One Response to “The Death of Human Compassion in Wartime”

  1. This was an awesome post that highlights an awesome documentary. In addition to Hitchcock’s film, I applaud the use of the Lamb article. You’re right; words cannot do justice, or explain the terrible nature of genocide. Words provide a great source of information, but fall short in really capturing the weight of mass murder. Will genocide ever become an archaic concept? It is my hope that some day it becomes something that is read about . . . in history books, something that is not understood by a generation, by the world. It is inevitable that war will always exist, but genocide seems so primitive and pointless to me. It either sparks civil war, or is a result of civil conflict – both awful. Realistically, though, genocide/ethnic cleansing are practices that have gone on in states, usually third world countries (with the exception of the Holocaust, of course), era after era. The examples he gave: East Timor, Cambodia, Bosnia, Rwanda and Darfur all confirm that country status influences unrest and instability, that are stand out issues for third world countries.
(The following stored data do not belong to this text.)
Relaxed structures: SnGe

A uniaxial stress strained SnGe along [0001]. Positive strain is tensile. The atoms and the rest of the lattice relaxed, so that the only stress is the imposed one.

SnGe (P3m1), -1.2% uniaxial strain along [0001], relaxed in PBEsol (GPAW):
{"group": "P3m1", "cell": {"a": 4.321, "c": 14.047}, "sites": [["Ge", "1a", 0, 0, 0.1116], ["Ge", "1a", 0, 0, 0.5833], ["Ge", "1c", "2/3", "1/3", 0.1587], ["Ge", "1c", "2/3", "1/3", 0.3355], ["Sn", "1a", 0, 0, 0.3965], ["Sn", "1a", 0, 0, 0.9251], ["Sn", "1b", "1/3", "2/3", 0.6449], ["Sn", "1b", "1/3", "2/3", 0.8444]]}

SnGe (P3m1), -2.4% uniaxial strain along [0001], relaxed in PBEsol (GPAW):
{"group": "P3m1", "cell": {"a": 4.334, "c": 13.877}, "sites": [["Ge", "1a", 0, 0, 0.1122], ["Ge", "1a", 0, 0, 0.584], ["Ge", "1c", "2/3", "1/3", 0.158], ["Ge", "1c", "2/3", "1/3", 0.3362], ["Sn", "1a", 0, 0, 0.3958], ["Sn", "1a", 0, 0, 0.9244], ["Sn", "1b", "1/3", "2/3", 0.6443], ["Sn", "1b", "1/3", "2/3", 0.8451]]}

SnGe (P3m1), -3.6% uniaxial strain along [0001], relaxed in PBEsol (GPAW):
{"group": "P3m1", "cell": {"a": 4.347, "c": 13.706}, "sites": [["Ge", "1a", 0, 0, 0.1128], ["Ge", "1a", 0, 0, 0.5848], ["Ge", "1c", "2/3", "1/3", 0.1572], ["Ge", "1c", "2/3", "1/3", 0.337], ["Sn", "1a", 0, 0, 0.3952], ["Sn", "1a", 0, 0, 0.9236], ["Sn", "1b", "1/3", "2/3", 0.6436], ["Sn", "1b", "1/3", "2/3", 0.8457]]}

SnGe (P3m1), -3.6% uniaxial strain along [0001], other dimensions held, relaxed in PBEsol (GPAW):
{"group": "P3m1", "cell": {"a": 4.31, "c": 13.706}, "sites": [["Ge", "1a", 0, 0, 0.1129], ["Ge", "1a", 0, 0, 0.5843], ["Ge", "1c", "2/3", "1/3", 0.1574], ["Ge", "1c", "2/3", "1/3", 0.3365], ["Sn", "1a", 0, 0, 0.3954], ["Sn", "1a", 0, 0, 0.9244], ["Sn", "1b", "1/3", "2/3", 0.6439], ["Sn", "1b", "1/3", "2/3", 0.8452]]}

It seems to me, that we must be accountable for aiding those countries that cannot help themselves, and I believe this is imperative on the humanitarian level. I am against pre-emptive strikes, or aiding that comes from impure/selfish motives, or aid in order to benefit. I just see the world as a community, and if we were ever in need, I would hope someone would come to rescue us. We must do the same before this is a reality I could hold out for, though.